We are not generals. We aren't even privates. We are stage managers, who deal with temperamental divas on an open air stage where performances get cancelled for several reasons and, if they do go off per the supposed opening time, quite often turn out to be Verdi's
Otello, not Shakespeare's
Othello.
Once the player realizes this, then he doesn't have unreasonable expectations within the game. It only took me some dozen starts in AACW to figure out how come my PA troops in early 61, near the MD line, were starving to death in Pennsylvania in the summer. Call me stupid. This is a really, really good model, but 'operational'? Nope. 'Logistics' - no, not really. A Broadway opening? Yup. What this application is actually good for is illustrating some of the skills needed for Project Management, believe it or not.

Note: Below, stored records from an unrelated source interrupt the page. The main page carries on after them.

compound; symmetry; case; theory; computed Eg (direct) [eV]; experiment
hexagonal platinum disulfide; P6₃mc, No. 186; +1.6% biaxial strain in the (0001) plane; v2-sregTM; 1.113; -
hexagonal boron phosphide; P-6m2, No. 187; -3% uniaxial strain along [1-100], other dimensions held; HISS; 1.383; BP (F-43m): smallest direct gap = 4.25 eV (film, photo- and electroreflectance)
CsScSe2; R-3m; -; GW (G₀W₀@r2SCAN); 3.464; -
orthorhombic Ga₂InP₂Sb; Imm2, No. 44; -2.25% uniaxial strain along [010], other dimensions held; DD-PBE0; 0.706; -
trigonal N₂ScY; P-3m1, No. 164; -; PBEsol0; 2.237; -
monoclinic hafnium diselenide; P2₁/c, No. 14; -; r2SCAN; 1.272; HfSe2 (1T, P-3m1): smallest direct gap = 2.02 eV (reflectivity)
monoclinic LuO₆SbSr₂; C2/m, No. 12; -; WC; 3.804; -
trigonal Ga₂N₆ScY₃; P3m1, No. 156; -; DD-RSH-CAM; 2.619; -
trigonal CdMg₂O₃; P-3m1, No. 164; at 6 GPa; GW (G₀W₀@r2SCAN); 4.419; -
GaBNP; P3m1; -1.5% biaxial strain in the (10-10) plane; HSE06; 1.475; -
Ga3P2As; Pmm2; -; r2SCAN; 1.724; -
MgIn2GeN4; I-42m; on the lattice of MgIn2SnN4; PBEsol; 0.470; -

Guess what, you're a project manager. I'll forbear the screed on Risk Management, other than to note that it includes opportunity management as well as what most folks consider 'risk' - and that includes Dumping the Whole Thing for Better Opportunities, just to illustrate.
Yes, it's project management. After Whatshisname has fallen flat on his face, yet again, you fire him and find better generals, for one small example. Yeah, it's fun 'pushing arrows', but hey, give McClellan a try as a Corps commander under Grant - he will truly surprise you & show how awesome Grant really is.
Grant is a general, to whom I give the clearest orders I can. I prep his Army, give 'em Stuff & Support and slap on the back. The rest is up to Digital Grant.